While Latinos live all over the Washington D.C. metropolitan area and in every ward in the District, different national groups have established their communities in different places.
Maps by Diane Patterson + Nicholas John; Story by Jeniffer Peña Alvarez
Latinos started to move to the Washington DC area in the 1940s for various reasons. Many came to work at Latin American embassies that opened along the 16th Street NW after World War II, first settling in nearby in the Adams Morgan and Mt Pleasant neighborhoods and eventually spreading out around the Metropolitan Washington D.C. area.
This summer we started our mapping project by looking in the District and then expanded our focus to the surrounding areas. Using maps made by Diane Patterson and Nicholas John based on 2010 Census data, we learned a lot about where Latinos live in the Washington area, mapping population clusters for eight of the Washington area’s largest Latino national groups.
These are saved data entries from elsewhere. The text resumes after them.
Relaxed structures from a DFT study of a Si dangling bond (backed by two Ge and one O) near the interface of HfO2/SiO2 on Si0.75Ge0.25(001) strained to Si

They can include metastable forms and reference structures, such as a clean host or a free molecule. Learned potentials proposed many of the starting structures, and made any amorphous part.

A reaction's end (Ge22H5Hf33O130Si100, charge +1), relaxed in HSE06:
290
Lattice="10.8885 0 0 0 10.8885 0 1.0626 -0.3853 38.1647" pbc="T T T"
O 2.838 2.752 0.112
Si 4.048 3.847 0.225
O 8.286 8.15 0.166
Si 9.467 9.268 0.201
Si 1.544 1.803 0.314
Si 1.954 7.008 0.312
Si 7.224 6.957 0.386
Si 7.489 1.791 0.49
Si 9.119 3.564 0.496
Si 3.907 9.269 0.775
Si 0.217 8.118 1.505
Si 8.518 0.049 1.634
Ge 2.753 0.18 1.632
Si 5.676 2.772 1.617
Si 3.058 5.476 1.645
Ge 5.67 8.112 1.746
Ge 10.926 2.768 1.789
Ge 8.298 5.38 1.751
Si 4.323 1.401 2.994
Ge 1.553 4.199 3.024
Si 9.802 6.777 2.984
Si 1.503 9.466 2.999
Ge 7.053 9.638 3.022
Si 6.914 4.076 3.15
Si 9.765 1.274 3.186
Si 4.301 6.745 3.161
Si 5.616 0.036 4.412
Ge 2.929 2.739 4.395
Si 8.349 2.7 4.437
Ge 8.412 8.148 4.38
Si 2.913 8.177 4.405
Si 5.659 5.442 4.548
Si 0.195 5.497 4.454
Si 0.262 10.836 4.489
Si 1.59 1.356 5.826
Si 6.981 1.368 5.776
Si 4.255 4.097 5.822
Si 9.73 4.083 5.793
Si 1.556 6.839 5.78
Si 7.039 6.822 5.845
Si 4.285 9.539 5.792
Si 9.751 9.508 5.798
Si 2.965 0.032 7.185
Ge 8.361 -0.002 7.152
Si 0.205 2.723 7.172
Ge 5.613 2.709 7.17
Ge 2.903 5.477 7.186
Si 8.409 5.462 7.184
Ge 11.071 8.139 7.197
Si 5.656 8.184 7.183
Si 9.738 1.364 8.542
Si 4.291 1.359 8.604
Si 1.539 4.093 8.562
Ge 7 4.115 8.559
Si 4.316 6.815 8.564
Si 9.72 6.786 8.614
Si 7.01 9.527 8.572
Ge 1.571 9.56 8.563
Si 5.693 0.019 9.941
Si 11.034 -0.005 9.922
Si 2.946 2.786 9.91
Ge 8.357 2.691 9.963
Si 11.093 5.436 9.959
Si 5.629 5.463 9.957
Ge 2.964 8.169 9.973
Si 8.358 8.174 9.951
Si 1.55 1.389 11.137
Si 9.701 4.107 11.294
Si 1.558 6.796 11.334
Si 6.981 6.824 11.293
Si 4.377 9.556 11.298
Si 6.997 1.333 11.406
Si 4.306 4.106 11.364
Si 9.692 9.535 11.358
Ge 2.959 0.102 12.511
Ge 11.052 2.648 12.55
Si 2.978 5.53 12.706
Ge 8.329 5.47 12.696
Si 11.092 8.171 12.682
Si 8.333 -0.036 12.802
Si 5.656 2.723 12.765
Ge 5.683 8.183 12.757
Ge 1.561 4.067 13.88
Si 1.644 9.585 13.869
Si 4.284 1.324 14.08
Si 9.762 1.306 14.066
Si 9.738 6.844 14.078
Si 6.978 4.096 14.157
Si 4.235 6.904 14.189
Ge 7.033 9.514 14.355
Si 2.635 2.495 15.23
Si 10.91 5.202 15.225
Si 0.543 0.164 15.292
Si 8.7 2.957 15.315
Si 3.255 8.762 15.348
Si 5.05 10.408 15.397
Si 5.838 5.749 15.45
Si 8.251 7.824 15.632
O 1.562 1.366 15.714
O 9.805 4.092 15.768
O 7.062 6.741 15.87
H 0.784 5.805 16.335
O 8.162 2.189 16.647
O 3.048 3.296 16.572
O 11.191 10.234 16.692
H 5.288 -0.05 16.803
O 2.473 8.643 16.812
O 5.119 5.396 16.864
O 8.898 8.064 17.119
Si 1.276 9.356 17.672
O 6.466 3.535 18.038
Si 2.581 3.376 18.119
Si 7.853 2.709 18.15
O 1.062 3.977 18.227
O 10.039 5.907 18.154
Si 5.31 4.638 18.272
Si 9.79 7.492 18.361
O 11.22 8.245 18.364
O 9.217 3.471 18.623
O 2.663 1.898 18.733
O 3.821 4.21 18.777
Si 10.495 4.484 18.802
O 1.962 10.262 18.819
O 7.457 1.492 19.107
O 5.943 5.558 19.442
Si 2.054 0.75 19.672
O 9.015 7.737 19.787
O 11.437 1.253 20.035
O 6.656 10.069 20.12
Si 7.521 0.539 20.398
O 10.705 4.715 20.372
O 9.114 0.249 20.596
O 2.916 0.573 21.017
Si 6.37 5.181 20.96
Si 10.378 1.021 21.205
O 7.809 4.527 21.242
Si 9.188 7.979 21.384
Hf 5.987 8.791 21.446
O 5.263 4.157 21.589
O 6.361 6.653 21.657
O 7.058 1.205 21.784
O 3.235 5.758 21.825
O 10.346 8.941 21.768
O 10.021 2.404 22.047
Hf 9.697 4.455 21.984
O 4.145 8.225 22.043
O 9.305 6.567 22.228
O 7.838 8.55 22.192
O 2.837 3.146 22.324
Si 3.873 4.367 22.349
O 1.548 7.706 22.303
O 11.035 0.274 22.485
Si 3.006 7.186 22.527
O 5.407 10.252 22.726
Hf 3.121 1.035 22.927
O 11.263 4.802 23.303
Hf 0.69 9.233 23.282
O 2.585 9.958 23.437
Hf 7.562 6.629 23.48
Hf 6.566 0.845 23.672
O 4.878 1.933 23.723
O 1.572 1.819 23.876
O 3.828 4.595 24.004
O 6.456 5.003 23.984
Hf 10.424 1.542 24.098
O 8.84 4.86 24.1
O 8.393 1.982 24.154
O 3.335 7.205 24.2
O 5.867 7.601 24.204
Hf 1.829 3.829 24.328
Hf 4.434 9.187 24.274
O 11.449 7.826 24.812
Hf 10.412 6.03 24.88
O 8.713 7.434 24.937
O 10.628 10.611 24.885
O 6.207 10.152 25.043
Hf 5.027 5.913 25.145
O 3.698 0.332 25.221
Hf 7.486 3.603 25.169
O 10.99 3.062 25.411
O 1.361 5.481 25.609
O 6.56 1.674 25.678
Hf 4.523 2.189 25.853
O 2.698 3.006 26.047
O 5.571 4.005 26.093
Hf 2.142 7.314 26.159
O 3.694 8.772 26.174
O 6.683 6.266 26.488
O 3.741 6.024 26.666
O 8.598 9.759 26.672
O 9.772 5.992 26.759
Hf 6.818 -0.249 26.9
Hf 8.289 7.574 26.933
Hf 10.517 10.426 26.934
O 1.444 0.771 27.015
O 1.268 9.118 27.022
O 7.97 3.749 27.068
Hf 3.01 10.469 27.054
O 9.916 1.452 27.194
Hf 0.924 2.709 27.306
O 4.674 0.904 27.502
O 6.49 8.822 27.713
Hf 6.496 4.916 28.052
O 1.922 6.892 28.217
O 9.964 7.925 28.175
O 7.245 1.133 28.333
O 10.372 3.908 28.357
Hf 8.857 2.494 28.524
O 2.226 3.782 28.477
O 4.892 3.683 28.634
Hf 3.366 5.466 28.642
O 8.016 6.163 28.704
Hf 9.949 5.855 28.893
O 5.203 6.4 29.006
O 2.768 9.696 29.017
O 10.61 10.321 29.019
Hf 0.823 8.506 29.119
Hf 5.578 1.873 29.345
O 0.906 1.865 29.514
Hf 5.762 8.337 29.541
O 7.281 3.453 29.564
O 5.383 10.478 29.798
O 3.715 1.501 30.059
O 11.057 6.936 30.271
O 9.249 1.858 30.422
Hf 2.342 2.965 30.353
O 2.878 5.108 30.532
O 7.39 8.239 30.507
Hf 10.876 0.482 30.723
Hf 3.586 10.358 30.665
O 9.53 4.635 30.919
O 0.911 9.359 31.028
O 4.422 8.488 31.073
O 5.85 2.465 31.402
Hf 7.919 3.22 31.54
O 1.923 0.86 31.753
O 1.06 3.684 31.824
Si 10.579 4.491 32.124
Si 7.724 8.404 32.073
O 3.511 3.39 32.213
O 7.059 4.894 32.244
O 9.181 7.851 32.346
Hf 11.171 7.861 32.276
O 9.878 0.081 32.433
O 2.401 7.218 32.428
O 7.459 9.939 32.493
Hf 2.515 5.192 32.597
Si 4.82 2.586 32.66
O 7.819 1.7 32.807
O 11.238 5.809 32.77
O 3.172 9.837 32.841
O 6.526 7.567 32.875
Si 8.413 0.237 33.078
Si 2.719 0.472 33.131
O 4.229 1.117 33.05
O 4.728 5.962 33.111
Hf 4.067 7.971 33.119
O 9.775 3.581 33.242
Si 6.376 5.933 33.229
O 5.418 3.295 34.007
O 11.195 8.687 34.097
H 5.667 9.573 34.432
O 1.904 0.781 34.457
O 2.432 5.188 34.574
O 8.261 0.05 34.708
O 7.178 5.842 34.654
Si 9.976 3.424 34.887
H 5.161 9.324 34.931
O 3.403 7.612 34.99
O 11.502 2.886 35.248
O 8.801 2.483 35.445
O 9.258 7.448 35.422
O 3.479 2.516 35.512
Si 5.104 2.771 35.523
O 9.614 4.891 35.451
Si 10.76 8.111 35.519
Si 1.943 1.953 35.573
Si 8.475 6.047 35.605
Si 2.435 6.441 35.578
Si 7.805 1.226 35.707
O 6.191 1.549 35.67
O 11.821 6.958 35.916
O 5.436 3.753 36.793
O 10.807 9.184 36.781
O 1.839 1.255 37.042
O 2.877 5.879 37.055
O 7.846 5.983 37.112
O 8.097 0.754 37.223
H 10.704 3.618 37.356
O 4.005 7.919 38.112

What is immediately obvious is that the region’s largest Latin American national groups each have a significant presence in the District of Columbia, while Peruvians and Bolivians live almost exclusively in Washington’s Maryland and Virginia suburbs, where most of the region’s nearly 1 million Latinos have settled. In the D.C. area, the counties with the largest Latino populations are Montgomery and Prince George’s counties in Maryland and Alexandria and Fairfax in Northern Virginia.